Rather than focusing on how malformed the VR market became over this decade as Mark Zuckerberg’s ideas took the focused idea of Oculus VR and turned it into Horizon Worlds on the underpowered Meta Quest, with a software link to good PC VR, I want to point you to a north star that’s guided many over this decade.
Hot Dogs, Horseshoes & Hand Grenades, H3VR, is the creative playground of Anton Hand and his friends at RUST LTD. Never put on sale below its $19.99 price on April 5, 2016, the project has been reviewed more than 20,000 times in 10 years and remains rated overwhelmingly positive while still in early access.

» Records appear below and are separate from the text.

DFT results

compound & symmetry & method & remark & result \\
\hline
C8H16I4O4U & P21/c & r2SCAN+rVV10 & - & calculated minimum vertical gap between the valence and conduction bands 1.08 eV; calculated electronic band gap E$_g$ with SOC included 0.91 eV \\
Ni5As & Cmmm & r²SCAN & - & lightness (L*) 85; a* (CIELAB colour) -1; CIELAB b* (+ yellow, − blue) 3; chroma in the CIE L*a*b* colour space 4 \\
Cu$_3$Co$_3$Te$_8$ & R$\bar{3}$m & r²SCAN & - & mean ε2 over 800–2500 nm (interband only, no Drude term) 24 \\
K2Na2Sm4Nb2O13 & C2/c & r²SCAN & 4f levels left out & pressure coefficient of the band gap dE_g/dP 14.6 meV/GPa; calculated ∂E$_g$/∂(ln V) -1.31 eV; calculated direct band gap deformation potential ∂E$_g$,dir/∂ln V -1.27 eV; hydrostatic bulk modulus 89.9 GPa \\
Calculations on a 5-layer stack of WSe2 in AbA BcB CbC AcA CaC stacking (stacking sequence read from the bottom up, capital letters denote anions) with r2SCAN+rVV10 (remark: not checked against measurements) yield an interlayer binding energy (per interface) of 22.21 meV/Å², an electrostatic potential step (vacuum above minus below) of 0.6 mV and an out-of-plane 2D polarization (positive upward) of 0.005 pC/m. Calculations on the aqueous cleavage of the Hf-O bond of Hf(OH)3-OHf(OH)3 (a cluster model of HfO2) by F⁻ (no further explicit waters, etchant at 1 mol/L, a path on which the metal first binds the new group) with ωB97M-V/SMD//B3LYP-D4 (remark: this method missed its lab check; the metal has fewer neighbors than in many solids, so may react far more easily than its film; the metal may hold too few waters; with so few waters the separated reactants lie too high, so the etchant seems too reactive; ωB97M-V's barriers on metals are below measured ones; forms with a further bridge, which can be much lower, were left out) yield a gas-phase electronic part of the Gibbs energy barrier at 25 °C of 123.3 kJ/mol, a continuum solvation part of the Gibbs energy barrier at 25 °C of -4.8 kJ/mol, a zero-point part of the Gibbs energy barrier at 25 °C of -6.8 kJ/mol, a thermal enthalpy part of the Gibbs energy barrier at 25 °C of -3.3 kJ/mol and an entropic (-TΔS) part of the Gibbs energy barrier at 25 °C of 5.2 kJ/mol. Calculations on the gas-phase dissociative ionization e⁻ + AlH(nPr) → Al(nPr)⁺ + H + 2 e⁻ with CCSD(T)//ωB97X-D3(BJ) (remark: not checked against measurements) yield a thermochemical threshold energy at 0 K of 9.43 eV. Calculations on the reaction NH3(g) → NH2* + H* (dissociative adsorption) at the two atoms of one dimer (bare Si and bare Si) on clean Si(001)-(2×1) (2.36 nm² simulation cell) with transition-state theory on HSE06-D3(BJ)//r2SCAN+rVV10 (remark: r2SCAN+rVV10 missed its lab check on barriers) yield a log10 of the rate of crossing the barrier in s⁻¹ (from the gas at 1 Torr, per free site, 1000 °C) of 4.7, a log10 of the rate constant of crossing the barrier in s⁻¹ (from the adsorbed state, 400 °C) of 5.5, a log10 of the rate constant of crossing the barrier in s⁻¹ (from the adsorbed state, 600 °C) of 7.2, a log10 of the rate constant of crossing the barrier in s⁻¹ (from the adsorbed state, 800 °C) of 8.3 and a log10 of the rate constant of crossing the barrier in s⁻¹ (from the adsorbed state, 1000 °C) of 9.0.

Calculated properties

Task: estimate the PBEsol result for intermetallic LaCd2 in #191.
Answer: crystallographic density Dx 7.965 g/cc, average distance from each atom to its closest neighbor 3.077 Å, lattice constant a 5.061 Å, cell parameter along the c axis 3.418 Å and mean distance between the lanthanum site and the 14 closest atoms 3.390 Å

Task: estimate the PBEsol result for AlIn4PSb4 in #160.
Answer: crystallographic density Dx 5.282 g/cc, average distance from each atom to its closest neighbor 2.707 Å, lattice constant a 4.462 Å, cell parameter along the c axis 54.94 Å and mean distance between the aluminum site and the 4 closest atoms 2.639 Å

Q: What does r2SCAN give for BaO in P42/mnm?
A: The crystallographic density Dx is 4.704 g/cc, the average distance from each atom to its closest neighbor is 2.574 Å, the lattice constant a is 6.975 Å, the cell parameter along the c axis is 4.450 Å and the shortest interatomic distance involving Ba is 2.574 Å.
As measured, BaO (rock salt, Fm-3m) has a density of 5.992 g/cm³ (298 K, X-ray density).

Q: What does r2SCAN give for PbSi4C5 in #160?
A: The crystallographic density Dx is 5.361 g/cc, the average distance from each atom to its closest neighbor is 1.901 Å, the lattice constant a is 3.201 Å, the cell parameter along the c axis is 39.74 Å and the mean distance between the lead site and the 4 closest atoms is 2.171 Å.

Q: What does r2SCAN give for the zirconium molybdenum nitride ZrMo2N3 in #155?
A: The crystallographic density Dx is 8.491 g/cc, the average distance from each atom to its closest neighbor is 2.170 Å, the lattice constant a is 5.125 Å, the cell parameter along the c axis is 16.77 Å and the mean distance between the molybdenum site and the 6 closest atoms is 2.178 Å.

Q: What does r2SCAN give for intermetallic Ni2CuSn in #139?
A: The crystallographic density Dx is 9.616 g/cc, the average distance from each atom to its closest neighbor is 2.591 Å, the lattice constant a is 3.882 Å and the mean distance between the tin site and the 12 closest atoms is 2.642 Å.

Task: estimate the r2SCAN result for the lead zinc selenide PbZnSe2 in #186.
Answer: crystallographic density Dx 5.980 g/cc, average distance from each atom to its closest neighbor 2.578 Å, lattice constant a 4.074 Å, cell parameter along the c axis 16.64 Å and mean distance between the lead site and the 4 closest atoms 2.992 Å

Q: What does r²SCAN+D3(BJ) give for Mo3WS4Se4 in P1?
A: The crystallographic density Dx is 6.598 g/cc, the average distance from each atom to its closest neighbor is 2.439 Å, the lattice constant a is 6.462 Å, the unit cell dimension b is 6.462 Å, the cell parameter along the c axis is 6.615 Å and the average distance d_avg from Mo to the 6 nearest atoms is 2.464 Å.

Simulation summary

At the HSE06 on r2SCAN geometries level, an O atom (bonded to 3 In and 1 Zn at 2.10 to 2.29 Å) in amorphous InGaZnO4 of low density (5.24 g/cm³) (defect-free, quenched sample 3) (remark: such values missed their lab check; a learned potential made the glass) shows a ¹⁷O quadrupole coupling constant (C_Q) of 1.21 MHz.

* MnRh2Al3 in P4/mmm, +0.75% biaxial strain in the (001) plane: r²SCAN cell volume per atom 13 Å^3/atom
* Sc3GaO in Pm-3m: PET-OMAD-S (machine-learned potential) cell volume per atom 16 Å^3/atom
* InGaAs<sub>2</sub> in Cm, biaxially strained by -0.75% in the (001) plane: GGA-PBEsol lowest zone-centre optic mode frequency (negative when imaginary) 37.36 cm^-1
* Cd<sub>2</sub>HfO<sub>4</sub> in C2/m, biaxially strained by +0.75% in the (001) plane: r2SCAN+rVV10 theoretical band-gap energy 2.3 eV
* ZrPd3 in Pm-3m: HSE theoretical band-gap energy 0.0 eV
* Ca<sub>4</sub>BiTe<sub>2</sub>Br in I4/mmm: r²SCAN unit cell dimension a 6.339 Å, cell length c 12.86 Å, mass per unit volume 4.526 g/cc, mean nearest-neighbour distance 3.143 Å, Te–neighbour distance averaged over the 6 closest atoms 3.186 Å
* SrAg4Sb2 in R-3m, +1% uniaxial strain along [11-20]: r²SCAN cell volume per atom 24 Å^3/atom; vs lab value: unstrained SrAg4Sb2 (R-3m): volume = 23.19 Å³/atom (295 K, diffraction)
* Zn<sub>5</sub>S<sub>2</sub>SeTe<sub>2</sub> in Cm, biaxially strained by +1% in the (001) plane: r²SCAN cell volume per atom 24 Å^3/atom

On update 120 now and nearing 1.0 release, Hand amassed 110,000 subscribers to his YouTube channel with regular development logs breaking down his ideas. I encourage any young artists or developers exploring immersive creation out there to visit his channel and see the regularity of his updates and the progress he’s made grasping at the joy of deep physical interactions handling simulated mechanical objects.
As you scroll back across more than 500 videos to the beginning, you can start to understand that nothing Zuckerberg and his middle managers brought to VR did anything for Hand except deliver him buyers who had to dig through multiple layers of Meta platform to find his work.
“H3VR is one-of-one. A singular concept led by one of the most dedicated and passionate developers working today,” Creature head Doug North Cook told Good VR. “Anton is proof that if you are passionate, generous, committed, and the best at what you do, there is a path to take. It is no easy path but I can’t imagine taking any other.”